Professional alpine skier Kalen Thorien explains why she had to replace the engine in her beloved Harley.
Words & Images Kalen Thorien
I had Blue not two years before she died. I bought the ‘93 Harley-Davidson FXR Super Glide from its original owner, John; tears glistened in his eyes as we loaded the bike on to my trailer, and I didn’t have the heart to tell the guy I'd never ridden a Harley before.
Even I thought it was absurd to buy an FXR without knowing how to ride it. I got to know Blue in empty parking lots, learning to shift, turn, stop, and occasionally pick her up off the ground. The next summer we rode 25,000 miles together, dodging thunderstorms in Texas, floods in Oklahoma, and a hurricane in Georgia. Blue broke down once in Alabama, then again in Florida, but nothing a little shop time couldn't fix.
Last summer I planned to take Blue overseas to Norway — epic, I know — but a few weeks before my trip, I squeezed in a last-minute ride to L.A. to attend the Born Free show, much to my mechanic’s dismay; he’d been harping that we needed to swap out Blue’s camshafts. When it happened — a total loss in power, followed by a tinny death rattle — my heart fell into my stomach. I left Blue at Bennett’s Performance in Long Beach and spent the next few days pacing around nervously, feeling like a terrible parent. Finally the call came: the Evo engine was toast. Bennett's offered to rebuild Blue's motor but said it would kill her reliability, and recommended buying a new motor. I knew they were right.
Before Blue died, I would daydream about swapping in an S&S V111 engine — a powerful, dependable, short-stroke V-twin — but couldn’t justify buying a new motor with her running strong. When she died, I called S&S and explained the situation, and they graciously donated a complete engine.
I didn’t sleep the night before I picked up Blue.

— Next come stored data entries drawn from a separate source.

First-principles data

* CoPt4Ni (P4/mmm), +2.25% uniaxial strain along [100], other dimensions held: EAM (force field) softest optical mode frequency at q = 0 (negative if unstable) 56.90 1/cm
* KAlF$_2$Cl$_2$ (P4/mmm): PBEsol softest optical mode frequency at q = 0 (negative if unstable) 104.7 1/cm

Computed values

Calculations on Sc3TiPd4 (I4/mmm) (-2% biaxial strain in the (001) plane) with PET-MAD-S 1.6 (machine-learned potential) yield a volume per atom of 17.1 Å³/atom.
Calculations on RuPd3Ge4 (Pm) with r²SCAN yield a volume per atom of 15.7 Å³/atom.
With WC, we obtain for monoclinic Mo₅Ag₃ (No. 12) a volume per atom of 16.0 Å³/atom.
Calculations on C2H10N2O5 (P21212) with r²SCAN+D3(BJ) yield a volume per atom of 7.9 Å³/atom. Experimentally, it has a volume of 8.27 Å³/atom (diffraction).
With GGA-PBEsol, we obtain for CoTi2S4 (C2/m) (at 2 GPa) a volume per atom of 14.6 Å³/atom.
Calculations on tetragonal Rh₈Co (No. 139) with GGA-PBEsol (remark: doubtful: the run may have ended in a false, metastable or unconverged electronic or spin state) yield a volume per atom of 13.2 Å³/atom.
Calculations on tetragonal Ti₆TlInN₂ (No. 123) with GGA-PBEsol yield a volume per atom of 14.3 Å³/atom.
Calculations on monoclinic Pb₂ZnSnTe₄ (No. 10) with GGA-PBEsol yield a volume per atom of 30.0 Å³/atom.
With PET-OMat-S (machine-learned potential), we obtain for tetragonal Hf₂MnAu₉ (No. 123) a volume per atom of 18.3 Å³/atom.
With r²SCAN, we obtain for tetragonal FeAl₄ (No. 87) a volume per atom of 13.8 Å³/atom.
Calculations on vacancy-ordered double perovskite cesium hexachlorotellurate(IV) with vdW-DF2 yield a volume per atom of 33.9 Å³/atom. In experiments on it, the volume is 31.69 Å³/atom (diffraction).
With SOGGA, we obtain for tetragonal CaPt₂GaSn (No. 129) a volume per atom of 19.8 Å³/atom.
Calculations on CS14 (R-3m) with rVV10 yield a volume per atom of 25.4 Å³/atom. Measurements on it find a volume of 25.30 Å³/atom (diffraction).
With HSE, we obtain for trigonal ScAl₅B₂N₈ (No. 156) a volume per atom of 9.8 Å³/atom.
With vdW-DF-C09, we obtain for hexagonal SrCuSn (No. 194) (remark: doubtful: it relaxed to a cell whose proportions differ from the given one's by over 8%) a volume per atom of 25.5 Å³/atom.
With MEAM (force field), we obtain for rhombohedral Ni₇Co (No. 166) a volume per atom of 11.0 Å³/atom.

Task: estimate the ωB97M-V/C-PCM//B3LYP-D4 result for Si–Si bond rupture in aqueous medium with F⁻ as the etching species (silicon represented by the cluster Si(OH)2F–SiH3) (extra explicit waters: 3, etchant: 1 M, mechanism: associative) (remark: this method missed its lab check; the change with temperature is unreliable).
Answer: log10 of the Eyring rate per bond in s⁻¹ (80 °C, 1 mol/L of etchant) 5.6

Task: estimate the LC-ωPBE-D3(BJ)/SMD//B3LYP-D4 result for Si–H bond cleavage in Si(OH)F2-H by HF2⁻ in aqueous solution (extra explicit waters: 3, etchant: 1 M, mechanism: associative) (remark: this method missed its lab check; the change with temperature is unreliable).
Answer: log10 of the Eyring rate per bond in s⁻¹ (80 °C, 1 mol/L of etchant) 4.3

Task: estimate the r2SCAN-D4/SMD//B3LYP-D4 result for neutral Si–C bond hydrolysis in Si(NH2)3–CH2SiH3 (SiCN cluster model) in water (model with 3 extra explicit waters, reacting associatively in pure water) (remark: this method missed its lab check; the change with temperature is unreliable; probably overstates the barrier, as another protonated group would leave first).
Answer: log10 of the Eyring rate per bond in s⁻¹ (80 °C, in pure water) -6.4 and log10 of the Eyring rate per bond in s⁻¹ (160 °C, in pure water) -3.1

Q: What does LC-ωPBE-D3(BJ)/SMD//B3LYP-D4 give for the aqueous oxidation of the Si-Ge bond of Si(GeH3)2(OH)-GeH3 (a cluster model of SiGe) by peracetic acid (3 further explicit waters, etchant at 1 mol/L, multistep oxidation) (remark: this method missed its lab check; the change with temperature is unreliable; ωB97M-V's barriers for Ge and SiGe are far above those from measured etch rates)?
A: The log10 of the Eyring rate per bond in s⁻¹ (80 °C, 1 mol/L of etchant) is -4.7.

| Compound | Space group | Case | Method | Result |
|---|---|---|---|---|
| cubic perovskite cesium magnesium fluoride | - | - | r²SCAN | shear elastic modulus 43 GPa; modulus of elasticity 107 GPa |
| (11-1)-oriented NiTeO4 surface | P21/c | slab: large | r²SCAN | ΔE_NH3* (r2SCAN) -1.80 eV |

Not only did my baby get a new heart, she got the heart of a goddamn lion — bigger, better, fiercer. Seeing her for the first time brought me to tears; the blacked-out 1,819cc motor barely fit in the frame. When I fired her up, she roared to life, proudly proclaiming, “I’m back, bitch.”
In one month Blue and I rode almost 8,000 miles, throughly breaking in the S&S V111. We followed the California coast to Seattle, rode across the north to Milwaukee, then back west through Midwest downpour. We explored golden aspen groves in the heart of the Rocky Mountains, scraping pegs on as much pavement as possible. There’s a spirit in this motor I can't get enough of, and because of it, my connection to Blue is stronger than ever.
Blue and I have seen so much together, sharing sunrises and sunsets. She has witnessed me at my best — and worst — and helped build me into a stronger, more confident woman, just like I’ve built her into a faster, better bike. People ask why I saved Blue when I could’ve simply bought a new bike, and my response is simple: She saved me, so I will do everything I can to save her.